■ ASSIGNMENT ■
According to the blog post on newspapers and tabloids, by what percentage had Johnston Press shares fallen?

■ DOCUMENT SECTION ■
- - - -
Paul Mason | 13:28 UK time, Monday, 7 July 2008

BONG: Trinity Mirror's shares down 81% in a year; BONG: Johnston Press shares down 90%; BONG: Daily Mail and General Trust Shares down 54% - it's all there on the front page of the Guardian Media section. What does it mean?
What it does NOT mean is that newspapers are dying as media businesses: the ad spend figures projected by Group M last month are for a fall in growth - from 6% to 4% - masking a rapid rise in Internet advertising (27% projected next year). What it does mean is newspapers will have to become multiplatform businesses reliant on a multiplatform ad spend and probably lower revenues.
I think it means that tabloid newspapers are going to become less important politically, and that their positive political functions - as a kind of analogue network for the collective emotional feelings of the wider electorate - are already moving into other media. As a result, politicians who understand this will probably spend less cosying up to newspaper proprietors .


Consider this: the most-read stories on the BBC website are nearly always "tabloid": Tindall admits drink drive charge; Alan Sugar "survives plane crash" are currently #2 and #3 with "Musical toilet from Japan" heading both the most watched and most read lists as I write. All that output, all those correspondents in flak jackets, all that research and analysis, and Joe Blow on the internet is only interested in a Bach-playing-khazi!
You may shake your head but that is why tabloids exist: whatever it is, deep within the collective psyche, that Roger Harrabins's report on the remote-controlled toilet has touched, will be instinctively understood in the newsroom of the Sun and Mirror (and for that matter, Nuts). However, go online to the Daily Mail's website and it becomes clear that the BBC is not the only media whose old-skool priorities get morphed online into something more plebeiean.
The Mail's newsprint agenda is well represented by the stories chosen by its online subs: Brown says we throw too much food away; Rail lashed Britain in summer washout; 7/7 bomber's family hold party on his grave; brother of 7/7 bomber gets free holiday to Pakistan. Flip to its "most read" story list and the top is, of course, tennis star Laura Robson, followed by a funny about a bride whose wedding dress fell off her at the altar, followed by a picture story about murder victim Shaki Townsend allegedly "posing with a gun".
You don't need a PhD in media studies to know that two completely different demographics are involved in both these examples (BBC and Mail). But since media outlets cannot, as Brecht once quipped about the East German government, "elect a different population", they have to live with this and adapt. What it means is that, in ad-funded media at least, the politics of the future audience are going to be very different online than in print.
But that's not all. Some of the broader functions of the tabloid are already being usurped by three forms of media: the internet, people's text message networks, and talk radio. If you look at the front page of the Sun - "What a weekend to be British - Lewis and Laura triumph" then that essential mood-catching, euphoria riding headline, whose subtext says "here's two kids with great teeth that make us proud to be alive etc" - already feels old. Why? Because millions of SMS texts have been flying around in the last 24 hours to the same effect, with hundreds of blog posts and many hours of talk radio burbling.
The implications of this go beyond the world of the All England Lawn Tennis and Croquet Club. In fact they go right to the heart of the relationship between tabloid newspaper bosses and politicians. If you no longer have a monopoly on the nation's collective heart and soul, why do you have the power to dictate policy and summon prime ministers?
- - - -
■ PROVIDED RECORDS ■
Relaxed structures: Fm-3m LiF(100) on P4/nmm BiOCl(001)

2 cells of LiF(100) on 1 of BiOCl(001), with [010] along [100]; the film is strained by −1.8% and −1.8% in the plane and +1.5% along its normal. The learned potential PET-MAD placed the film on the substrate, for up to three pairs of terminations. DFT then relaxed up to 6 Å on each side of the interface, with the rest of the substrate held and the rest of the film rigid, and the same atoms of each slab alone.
- - - -
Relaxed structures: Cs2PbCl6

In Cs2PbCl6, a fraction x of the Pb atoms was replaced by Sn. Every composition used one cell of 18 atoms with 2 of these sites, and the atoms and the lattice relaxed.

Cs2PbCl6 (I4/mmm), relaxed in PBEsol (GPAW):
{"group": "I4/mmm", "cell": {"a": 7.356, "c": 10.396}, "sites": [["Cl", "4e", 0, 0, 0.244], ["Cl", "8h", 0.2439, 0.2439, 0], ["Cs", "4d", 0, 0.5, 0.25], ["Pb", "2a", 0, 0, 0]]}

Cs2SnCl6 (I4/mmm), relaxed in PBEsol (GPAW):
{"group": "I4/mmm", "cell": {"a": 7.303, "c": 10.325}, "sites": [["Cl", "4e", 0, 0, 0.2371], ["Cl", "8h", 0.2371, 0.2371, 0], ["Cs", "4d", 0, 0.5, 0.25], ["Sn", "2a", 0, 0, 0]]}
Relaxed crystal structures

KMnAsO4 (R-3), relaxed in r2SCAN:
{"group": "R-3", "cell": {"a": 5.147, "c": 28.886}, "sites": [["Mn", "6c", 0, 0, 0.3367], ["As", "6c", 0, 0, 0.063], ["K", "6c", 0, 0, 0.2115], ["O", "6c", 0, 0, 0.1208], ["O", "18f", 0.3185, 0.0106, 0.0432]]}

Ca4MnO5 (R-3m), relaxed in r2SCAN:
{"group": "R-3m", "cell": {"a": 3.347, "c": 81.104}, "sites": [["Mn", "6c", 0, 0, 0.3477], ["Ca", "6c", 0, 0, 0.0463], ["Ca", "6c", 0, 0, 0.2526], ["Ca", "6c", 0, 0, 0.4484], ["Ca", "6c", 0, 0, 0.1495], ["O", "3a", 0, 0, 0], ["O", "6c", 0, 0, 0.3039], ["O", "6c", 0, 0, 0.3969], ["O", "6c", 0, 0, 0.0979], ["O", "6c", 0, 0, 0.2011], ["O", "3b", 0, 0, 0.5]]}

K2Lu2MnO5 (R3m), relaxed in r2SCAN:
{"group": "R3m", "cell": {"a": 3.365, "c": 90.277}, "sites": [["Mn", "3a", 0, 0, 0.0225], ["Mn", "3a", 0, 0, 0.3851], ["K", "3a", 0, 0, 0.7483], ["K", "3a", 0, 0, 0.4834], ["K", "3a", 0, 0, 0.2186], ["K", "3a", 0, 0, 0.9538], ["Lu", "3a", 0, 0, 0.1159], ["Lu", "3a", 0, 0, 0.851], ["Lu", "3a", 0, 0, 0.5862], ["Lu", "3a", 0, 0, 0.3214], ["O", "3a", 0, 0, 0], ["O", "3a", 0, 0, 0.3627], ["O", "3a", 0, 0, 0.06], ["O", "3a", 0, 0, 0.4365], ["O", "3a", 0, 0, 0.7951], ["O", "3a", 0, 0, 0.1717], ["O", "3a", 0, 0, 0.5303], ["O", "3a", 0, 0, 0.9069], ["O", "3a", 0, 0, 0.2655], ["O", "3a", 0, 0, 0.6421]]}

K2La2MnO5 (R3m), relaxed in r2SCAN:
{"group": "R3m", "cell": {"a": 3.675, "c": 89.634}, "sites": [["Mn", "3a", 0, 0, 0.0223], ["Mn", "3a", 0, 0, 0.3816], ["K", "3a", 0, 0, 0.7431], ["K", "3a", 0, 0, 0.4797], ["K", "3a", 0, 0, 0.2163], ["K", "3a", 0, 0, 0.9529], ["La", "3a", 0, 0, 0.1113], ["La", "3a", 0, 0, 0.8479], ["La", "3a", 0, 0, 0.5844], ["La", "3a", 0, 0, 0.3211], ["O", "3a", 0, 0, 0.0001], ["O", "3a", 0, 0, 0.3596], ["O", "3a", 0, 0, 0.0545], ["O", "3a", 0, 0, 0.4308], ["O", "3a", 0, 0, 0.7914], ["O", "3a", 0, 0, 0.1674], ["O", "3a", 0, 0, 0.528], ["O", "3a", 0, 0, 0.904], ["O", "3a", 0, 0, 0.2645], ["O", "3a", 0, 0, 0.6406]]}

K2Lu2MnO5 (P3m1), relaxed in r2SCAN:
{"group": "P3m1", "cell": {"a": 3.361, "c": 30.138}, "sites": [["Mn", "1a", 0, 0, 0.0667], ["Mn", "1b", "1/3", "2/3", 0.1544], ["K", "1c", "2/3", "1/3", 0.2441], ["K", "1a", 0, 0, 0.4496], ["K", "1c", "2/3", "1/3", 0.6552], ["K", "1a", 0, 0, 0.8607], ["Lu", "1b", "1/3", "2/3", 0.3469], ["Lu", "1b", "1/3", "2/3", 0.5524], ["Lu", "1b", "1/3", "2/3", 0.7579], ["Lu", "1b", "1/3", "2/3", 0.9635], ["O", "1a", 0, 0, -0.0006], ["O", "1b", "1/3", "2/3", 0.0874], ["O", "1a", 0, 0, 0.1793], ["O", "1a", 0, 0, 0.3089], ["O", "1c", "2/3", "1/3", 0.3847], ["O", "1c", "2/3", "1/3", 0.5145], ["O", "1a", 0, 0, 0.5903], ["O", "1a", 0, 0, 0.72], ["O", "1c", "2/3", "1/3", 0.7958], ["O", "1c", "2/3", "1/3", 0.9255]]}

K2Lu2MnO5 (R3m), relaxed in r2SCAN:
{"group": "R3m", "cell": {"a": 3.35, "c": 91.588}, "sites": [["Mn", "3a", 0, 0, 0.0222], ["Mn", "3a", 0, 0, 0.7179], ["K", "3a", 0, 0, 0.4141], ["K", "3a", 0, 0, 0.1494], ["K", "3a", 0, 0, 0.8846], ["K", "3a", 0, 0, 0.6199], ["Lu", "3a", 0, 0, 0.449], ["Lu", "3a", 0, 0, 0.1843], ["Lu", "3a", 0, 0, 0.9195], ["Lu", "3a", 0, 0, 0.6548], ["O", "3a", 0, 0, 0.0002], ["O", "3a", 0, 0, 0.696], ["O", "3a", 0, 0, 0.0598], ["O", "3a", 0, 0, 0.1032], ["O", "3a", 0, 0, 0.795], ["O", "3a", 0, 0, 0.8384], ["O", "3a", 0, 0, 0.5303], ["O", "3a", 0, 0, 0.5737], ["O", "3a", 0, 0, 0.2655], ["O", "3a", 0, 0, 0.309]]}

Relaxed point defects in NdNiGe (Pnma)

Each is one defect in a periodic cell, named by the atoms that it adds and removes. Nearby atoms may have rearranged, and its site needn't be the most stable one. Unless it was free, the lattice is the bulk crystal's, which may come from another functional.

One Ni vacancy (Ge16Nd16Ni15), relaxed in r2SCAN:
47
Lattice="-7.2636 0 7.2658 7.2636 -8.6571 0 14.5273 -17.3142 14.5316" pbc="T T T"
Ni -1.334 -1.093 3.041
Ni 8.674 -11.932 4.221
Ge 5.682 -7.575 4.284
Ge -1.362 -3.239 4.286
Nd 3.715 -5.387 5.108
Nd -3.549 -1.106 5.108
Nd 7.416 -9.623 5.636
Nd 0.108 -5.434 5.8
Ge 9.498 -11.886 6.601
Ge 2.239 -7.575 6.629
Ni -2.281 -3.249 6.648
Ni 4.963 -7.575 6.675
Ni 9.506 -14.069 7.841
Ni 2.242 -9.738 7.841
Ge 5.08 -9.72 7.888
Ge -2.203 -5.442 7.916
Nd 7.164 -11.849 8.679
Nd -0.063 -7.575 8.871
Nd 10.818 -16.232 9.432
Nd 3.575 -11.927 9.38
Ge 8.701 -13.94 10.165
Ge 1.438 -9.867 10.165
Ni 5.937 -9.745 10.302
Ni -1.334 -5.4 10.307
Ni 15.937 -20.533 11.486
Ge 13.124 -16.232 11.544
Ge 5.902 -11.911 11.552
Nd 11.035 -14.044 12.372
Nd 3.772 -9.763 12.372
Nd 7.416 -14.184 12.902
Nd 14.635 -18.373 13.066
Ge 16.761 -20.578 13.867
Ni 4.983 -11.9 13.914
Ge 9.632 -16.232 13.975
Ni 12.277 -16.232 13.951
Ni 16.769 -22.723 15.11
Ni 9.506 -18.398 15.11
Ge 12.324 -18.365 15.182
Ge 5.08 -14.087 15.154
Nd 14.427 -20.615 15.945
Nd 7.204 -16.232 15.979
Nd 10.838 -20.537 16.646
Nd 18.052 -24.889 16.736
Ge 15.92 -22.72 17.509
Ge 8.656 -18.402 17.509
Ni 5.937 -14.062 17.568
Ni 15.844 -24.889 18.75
- - - -
■ RESPONSE TO THE EXERCISE ■
90%